Artificial intelligence: Machine and Statistical Learning |
Course Leader | Herbert Kruitbosch |
Target Group | This course is intended for NSIs staff from any field who want to learn more about Machine and Statistical Learning (MSL) method and techniques. MSL is concerned with algorithms that automatically improve their performance through 'learning', it has emerged mainly from statistics and artificial intelligence, and has connections to a variety of related subjects including computer science and pattern recognition. This course will present an overview of fundamental concepts, common techniques, and algorithms in MSL. It will cover basic topics such as dimensionality reduction, classification and regression, clustering as well as more recent topics such as ensemble learning/boosting, support vector machines, and kernel methods, etc... This course will provide students the basic intuition behind modern MSL methods. |
Entry Qualifications | |
Objective(s) | Validation and reporting results of machine learning methods. Mathematical concepts of supervised and unsupervised machine and deep learning models, like PCA, SVM, trees, ensembles and neural networks. Use of scikit-learn, matplotlib, pandas, tensorflow, keras to design models and perform machine learning experiments Understanding of symbolic computation for backpropagation and gradient descent Model selection, Hyper-parameter tuning and practical considerations Understanding the lego bricks of neural networks (deep learning) and the numerical issues, in particular vanishing gradients. Use pretrained models for text and vision applications with libraries like deeppavlov and detectron2.

==================================================

- [PROMPT]
Answer these questions from the course description on machine and statistical learning.
1. Who is the course leader?
2. From which two fields has MSL mainly emerged?
3. Which two libraries are named for using pretrained models in text and vision applications?

==================================================

At the ML-r2SCAN+rVV10 level, Cs3Al2As3 [P2_1/m] shows an electron effective mass of 0.58 electron masses.
At the ML-DFT (r2SCAN) level, Zr2TiO6 [P-1] shows an electron effective mass of 5.7 electron masses.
ML estimates for real and hypothetical materials (not simulated directly):

WKRbSe$_{4}$ (space group Imma) | ML-r2SCAN+rVV10 | m$_{e}$*: 1.16 mₑ
thallic chloride (TlCl$_{3}$) (space group Pnma) | ML-r2SCAN+rVV10 | m$_{e}$*: 0.46 mₑ
Sn$_{2}$CsNaF$_{6}$ (space group Amm2) | ML-r2SCAN | m$_{e}$*: 0.85 mₑ
Tl3MnFe2F9 (space group P-3m1) | ML-r2SCAN+U | m$_{e}$*: 0.51 mₑ
Na2LiGaF6 (space group P21/c) | ML-r2SCAN | m$_{e}$*: 0.63 mₑ
BeMgK$_{2}$P$_{2}$ (space group Ibam) | ML-HSE06 with spin-orbit coupling where it matters | m$_{e}$*: 0.47 mₑ
LiSr4Ta3O12 (space group Im-3m) | ML-r2SCAN | m$_{e}$*: 0.76 mₑ
Ba3CuPtO6 (space group R-3c) | ML-r2SCAN | m$_{e}$*: 16.7 mₑ
K3Sr2USe6 (space group C2/m) | ML-r2SCAN+rVV10 | m$_{e}$*: 7.7 mₑ
Li$_{2}$CsBr$_{3}$ (space group Immm) | ML-r2SCAN+rVV10 | m$_{e}$*: 0.39 mₑ
Sn$_{7}$Y$_{2}$Li$_{28}$S$_{31}$ (space group C2/m) | ML-r2SCAN | m$_{e}$*: 0.81 mₑ
Y$_{4}$Ca$_{3}$BaS$_{6}$O$_{4}$ (space group C2/m) | ML-r2SCAN+rVV10 | m$_{e}$*: 0.68 mₑ
AgK$_{4}$PO$_{4}$ (space group P2$_{1}$/m) | ML-HSE06 with spin-orbit coupling where it matters, over all directions | m$_{e}$*: 0.84 mₑ
Na2MgMnMo3F24 (space group P-1) | ML-r2SCAN+U | m$_{e}$*: 22.2 mₑ
Sc6RhO12 (space group Pbcn) | ML-r2SCAN | m$_{e}$*: 10.9 mₑ
SrY2O4 (space group Pnma) | ML-r2SCAN | m$_{e}$*: 0.77 mₑ
Al2AsP (space group P-4m2) | ML-r2SCAN | m$_{e}$*: 0.31 mₑ
Rb$_{2}$W$_{3}$O$_{12}$Te (space group P31c) | ML-r2SCAN | m$_{e}$*: 4.1 mₑ
C$_{11}$H$_{9}$N$_{3}$O$_{4}$ (space group P2$_{1}$/m) | ML-r2SCAN+rVV10 | m$_{e}$*: 6.0 mₑ
Ca4As2S (space group Fd-3m) | ML-r2SCAN+rVV10 | m$_{e}$*: 0.47 mₑ
Rb3DyV2O8 (space group P-3m1) | ML-r2SCAN | m$_{e}$*: 1.63 mₑ
Mg6Tl2CSeS6 (space group P2) | ML-r2SCAN | m$_{e}$*: 0.40 mₑ
In$_{2}$Tm$_{2}$Y$_{4}$AsP$_{2}$N$_{5}$ (space group P2$_{1}$/c) | ML-r2SCAN+rVV10 | m$_{e}$*: 0.75 mₑ
Dy3ScIn3CuSnSe13 (space group P63) | ML-r2SCAN | m$_{e}$*: 0.50 mₑ
Ta3SBr6Cl (space group I-42m) | ML-r2SCAN+rVV10 | m$_{e}$*: 2.72 mₑ
Sc$_{2}$Sr$_{6}$I$_{3}$N$_{6}$Cl$_{6}$ (space group Pm) | ML-r2SCAN | m$_{e}$*: 6.0 mₑ
Nb$_{2}$Te$_{9}$ (space group P$\bar{1}$) | ML-r2SCAN+rVV10 | m$_{e}$*: 0.99 mₑ
Rb3LiCu2P2 (space group #6) | ML-r2SCAN+rVV10 | m$_{e}$*: 0.43 mₑ
Ca$_{8}$N$_{4}$Se (space group F$\bar{4}$3m) | ML-r2SCAN | m$_{e}$*: 1.74 mₑ
HgCsO$_{4}$ (space group Pc) | ML-r2SCAN | m$_{e}$*: 8.0 mₑ
CsNpO6W (space group Imma) | ML-r2SCAN | m$_{e}$*: 1.46 mₑ
OsRb$_{4}$O$_{4}$ (space group Pmmn) | ML-r2SCAN | m$_{e}$*: 21.8 mₑ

Estimates, from a fitted model

The ML-estimated lattice constant c exhibited by tetragonal In5 La1 Ni1 (P4/mmm, #123) is 10.6 ångströms.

crystal; space group; theory; electron density of states mass [m_e]
MoMnCa₂O₆; #14; ML-r2SCAN+U; 2.6
RbTa5O13; Pbcm; ML-r²SCAN; 4
TiN₂O₂F₆; #164; ML-r2SCAN+rVV10; 14
caesium hydrogen selenate; #1; ML-r²SCAN; 0.6
RhCoMgS₄; #4; ML-r²SCAN; 2.0
Ta₃NaBa₄O₁₂; #229; ML-r²SCAN; 1.7
InTaO₈Te₂; #64; ML-r²SCAN; 1.8
Sr₈P₅Br; #82; ML-r2SCAN+rVV10; 1.1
# A fitted model's guesses for known or invented materials (not calculations)

interface of PbZrO$_3$ with SrHfO$_3$, pseudomorphic on GdScO$_3$(001) by an ML model of a dielectric-dependent hybrid + SOC (remark: this method failed a lab check) => barrier height for electrons going from the first layer to the second layer 1.80 eV
PrAl12Ni12Ru2 (C2/c) by ML-r2SCAN => Drude plasma energy ħΩ_p 2.87 eV
triclinic Gd$_4$C$_2$O$_9$ (P1) by ML-r²SCANh => ε$_s$ 14.1
tetragonal Zr$_5$Sc$_3$Ti$_6$SiSb$_9$ (I$\bar{4}$m2) by ML-r2SCAN => G 56 GPa
NaTaO$_3$(010) covered by Pt$_3$Sn(111) by ML-r²SCAN+rVV10 (remark: this method failed a lab check) => work of separation 0.67 J/m²
LiAgHgGeS4 (Pc) by ML-r2SCAN => G 16.1 GPa
ZnMnSi2O6 (R3) by ML-r²SCAN+U and HSE06 => high-frequency relative permittivity 3.30
VIr on β-Ga2O3(-201) by ML-r2SCAN => interfacial energy per unit area (γ$_{int}$) 0.90 J/m²
monoclinic BaSnAs$_2$ (C2/c) by ML-HSE06 => estimated energy gap 1.25 eV
tetragonal ordered SmYMo$_{1.5}$W$_{1.5}$O$_{12}$ (P$\bar{4}$m2) by ML-r2SCAN => effective mass of holes 12.6 m₀
YB$_2$/AlAs(110) interface by ML-r²SCAN with HSE06 band edges (remark: this method failed a lab check) => φ$_{Bn}$ 0.83 eV
LaOBr(001) covered by Na(110) by ML-r²SCAN+rVV10 (remark: this method failed a lab check) => work of separation 0.20 J/m²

Task: estimate the ML-r2SCAN+rVV10 with HSE06 band edges result for Cmcm BaPd(010) on F-43m GaP(110) (remark: this method failed a lab check).
Answer: φBn 1.13 eV

Task: estimate the ML-r2SCAN+rVV10 with HSE06 band edges result for Pm-3m YbHg(110) on Pnma MoO3(100) (remark: this method failed a lab check).
Answer: φBn 0.22 eV

Q: What does ML-r2SCAN+rVV10 with HSE06 band edges give for TaAs2(20-1) on top of Pr2O2S(0001), fit 2 (remark: this method failed a lab check; 4f levels left out)?
A: The φBn is 1.54 eV.

Task: estimate the ML-r2SCAN+rVV10 with HSE06 band edges result for TiAl(110) on top of CaZn2P2(0001) (remark: this method failed a lab check).
Answer: φBn 0.77 eV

Surrogate-model predictions for real and hypothetical materials (not first-principles results).

[ML-r2SCAN+rVV10] orthorhombic Bi3Se3Tl (Pnnm): bulk modulus K = 28.5 GPa
[ML-r2SCAN] La2NiTe (R-3m): bulk modulus K = 53 GPa
[ML-r2SCAN+U] KCrO2F2 (P21/m): bulk modulus K = 31.6 GPa
[ML-r2SCAN+U+rVV10] orthorhombic CuO2Sr (Pnma): bulk modulus K = 106 GPa
[ML-r2SCAN] rhombohedral Al3Gd2Mn (R-3m): bulk modulus K = 78 GPa
[ML-r2SCAN] Li2GaAlSi4As8 (P-4): bulk modulus K = 65 GPa
[ML-r2SCAN] monoclinic Al10Co10Fe2Sn3Tc (C2): bulk modulus K = 146 GPa
[ML-r2SCAN] La2Au4Hf5 (Fmmm): bulk modulus K = 100 GPa
[ML-r2SCAN] Sr2InSnN (P4/mmm): bulk modulus K = 53 GPa
[ML-r2SCAN] orthorhombic Au8Pd6ReSc3Sn9 (Imm2): bulk modulus K = 116 GPa
[ML-r2SCAN] hexagonal B4GdOs (P-62m): bulk modulus K = 240 GPa
[ML-r2SCAN+rVV10] orthorhombic Na2Te2Zn (Ibam): bulk modulus K = 25.2 GPa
## KRhCdH6 [P312], temperature: 300
ML-DFT-r2SCAN results
isotope-pure κph at T = 300 K, averaged over directions (BTE, r2SCAN): 3.5 W/mK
| Crystal | Symmetry | System | Theory | Remark | Result |
|---|---|---|---|---|---|
| C16H16In4O3 | P-1 | - | ML-r²SCAN+rVV10 | - | mh* 5.8 m_e |
| Sc4NiRh2Zn | R-3m | - | ML-r2SCAN | - | estimated E_gap 0.00 eV |
| AlAs1−xPx (x = 0.75)–GaAs1−xPx (x = 0.75) heterointerface grown on GaAs(001) | - | - | ML-HSE06+SOC | this method failed a lab check | valence band offset of AlAs0.25P0.75 with respect to GaAs0.25P0.75 -0.61 eV |
| LaWN3 (lanthanum tungsten nitride) | P21/c | (100) surface plane | ML-r2SCAN | - | E_vac − E_VBM 4.98 eV |
| PbTi3O7(100) on pyrochlore neodymium hafnate (110) | - | - | ML-r²SCAN+rVV10 with HSE06 band edges | 4f levels left out | valence band offset of PbTi3O7 with respect to Nd2Hf2O7 0.89 eV |
| β-In0.5Ga1.5O3/β-Al1.25Ga0.75O3 on β-AlGaO3(−201) | - | - | an ML model of a dielectric-dependent hybrid+SOC | this method failed a lab check | valence band offset of β-In0.5Ga1.5O3 with respect to β-Al1.25Ga0.75O3 0.69 eV |
| SrBaB5O9F·H2O | P1 | - | ML-r2SCAN | without LO-TO splitting | top zone-centre optical mode 3518 cm⁻¹ |
| a-Ge0.49Te0.44Ga0.07 | - | - | ML-HSE06 | a learned potential made the glass | estimated electronic gap not counting tail states 1.32 eV |
| potassium azide (100)/indium oxide (100) junction | - | - | ML-r²SCAN+rVV10 | this method failed a lab check | work of separation W_sep 0.99 J m⁻² |
| titanium nitride (001)–magnesium gallate (001) interface | - | - | ML-r²SCAN+rVV10 with HSE06 band edges | - | n-type Schottky barrier height 0.45 eV |
| Li4Y3SbS8 | R-3m | (10-17) surface plane | ML-r²SCAN+rVV10 | - | surface energy γ 0.59 J m⁻² |
| Cr3OsO6F2 | P21212 | - | ML-r²SCAN+rVV10 | - | mh* 4.9 m_e |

Values estimated by a neural network (not first-principles results)

Task: estimate the ML-r²SCAN result for CuLuS$_{2}$ in P2/m.
Answer: hydrostatic bulk modulus 77 GPa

Approximate values from a learned model for real and hypothetical materials (not simulated directly)

We ran ML-r²SCAN+rVV10 on the interface between Pb(111) and LiCl(110) (remark: this method failed a lab check) and found that its interfacial work of separation is 0.27 J/m2.
We ran ML-r²SCAN+rVV10 on the interface between Sc(0001) and W2C(101) (remark: this method failed a lab check) and found that its interfacial work of separation is 4.48 J/m2.
We ran ML-r²SCAN+rVV10 on the interface between Co(0001) and MoN-terminated MoN(11−20) (remark: this method failed a lab check) and found that its interfacial work of separation is 3.61 J/m2.
We ran ML-r²SCAN+rVV10 on Mo(110) on OsB2(110) (ruthenium diboride structure) (remark: this method failed a lab check) and found that its interfacial work of separation is 5.01 J/m2.
When the interface between Pt(111) and Mo2B(101) is calculated with ML-r²SCAN+rVV10 (remark: this method failed a lab check), the interfacial work of separation is 4.98 J/m2.
When the interface between Ni(001) and NbB(010) is calculated with ML-r²SCAN+rVV10 (remark: this method failed a lab check), the interfacial work of separation is 4.85 J/m2.
When the interface between Y(0001) and TaN-terminated Ta2N(10−11) is calculated with ML-r²SCAN+rVV10 (remark: this method failed a lab check), the interfacial work of separation is 3.07 J/m2.
We ran ML-r²SCAN+rVV10 on the interface between Bi(0001) and V-terminated V2AlC(0001) (remark: this method failed a lab check) and found that its interfacial work of separation is 1.84 J/m2.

1. a-HfO₂ with a Rh₃Mo overlayer: ML-r2SCAN meta-GGA (remark: a learned potential made the glass) work per unit area to separate the interface without relaxation 1.9 J/m^2
2. a-Al₂O₃ with a Ru₃Ti overlayer: ML-r2SCAN meta-GGA (remark: a learned potential made the glass) work per unit area to separate the interface without relaxation 2.3 J/m^2
3. largely disordered Sc3Ir on amorphous HfO2: ML-r2SCAN meta-GGA (remark: a learned potential made the glass) work per unit area to separate the interface without relaxation 4.2 J/m^2
4. a-SiO₂ with a MoTa overlayer: ML-r2SCAN meta-GGA (remark: a learned potential made the glass) work per unit area to separate the interface without relaxation 2.2 J/m^2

A fitted model's guesses for real and hypothetical materials (not simulated directly):

Calculations on Ti4Mn2Ni6Rh5Au3 [P4/mmm] with ML-r²SCAN yield a plasma frequency of 2.93 eV.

## BaF7MgV (P21/c)
ML-r²SCAN+U results
magnetic energy difference ΔE = E_other − EFM (lowest-energy other order): 0 meV per magnetic atom

## Ac3F24LaLi4Ni4 (P-42m)
ML-DFT-HSE06 results
magnetic energy difference ΔE = E_other − EFM (lowest-energy other order): -7 meV per magnetic atom

## MoNSc2 (P-3m1)
ML-DFT-r2SCAN results
magnetic energy difference ΔE = E_other − EFM (lowest-energy other order): -1 meV per magnetic atom

## CrPd7Cu4 (C2/m)
ML-DFT-r2SCAN results
magnetic energy difference ΔE = E_other − EFM (lowest-energy other order): -43 meV per magnetic atom

## H2Na3OsSe6 (C2)
ML-DFT-r2SCAN results
magnetic energy difference ΔE = E_other − EFM (lowest-energy other order): -5 meV per magnetic atom

## MgMoO6Sr3 (R-3c)
ML-DFT-r2SCAN results
magnetic energy difference ΔE = E_other − EFM (lowest-energy other order): -6 meV per magnetic atom

## Mg3Ge3Cu2O12 (I212121)
ML-r²SCAN+U results
magnetic energy difference ΔE = E_other − EFM (lowest-energy other order): -6 meV per magnetic atom

## FeNi3Se6 (Pm)
ML-DFT-HSE06 results
magnetic energy difference ΔE = E_other − EFM (lowest-energy other order): -14 meV per magnetic atom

==================================================

- [TASK SOLUTION]
1. The course leader is Herbert Kruitbosch.
2. MSL has emerged mainly from statistics and artificial intelligence.
3. The two libraries named are deeppavlov and detectron2.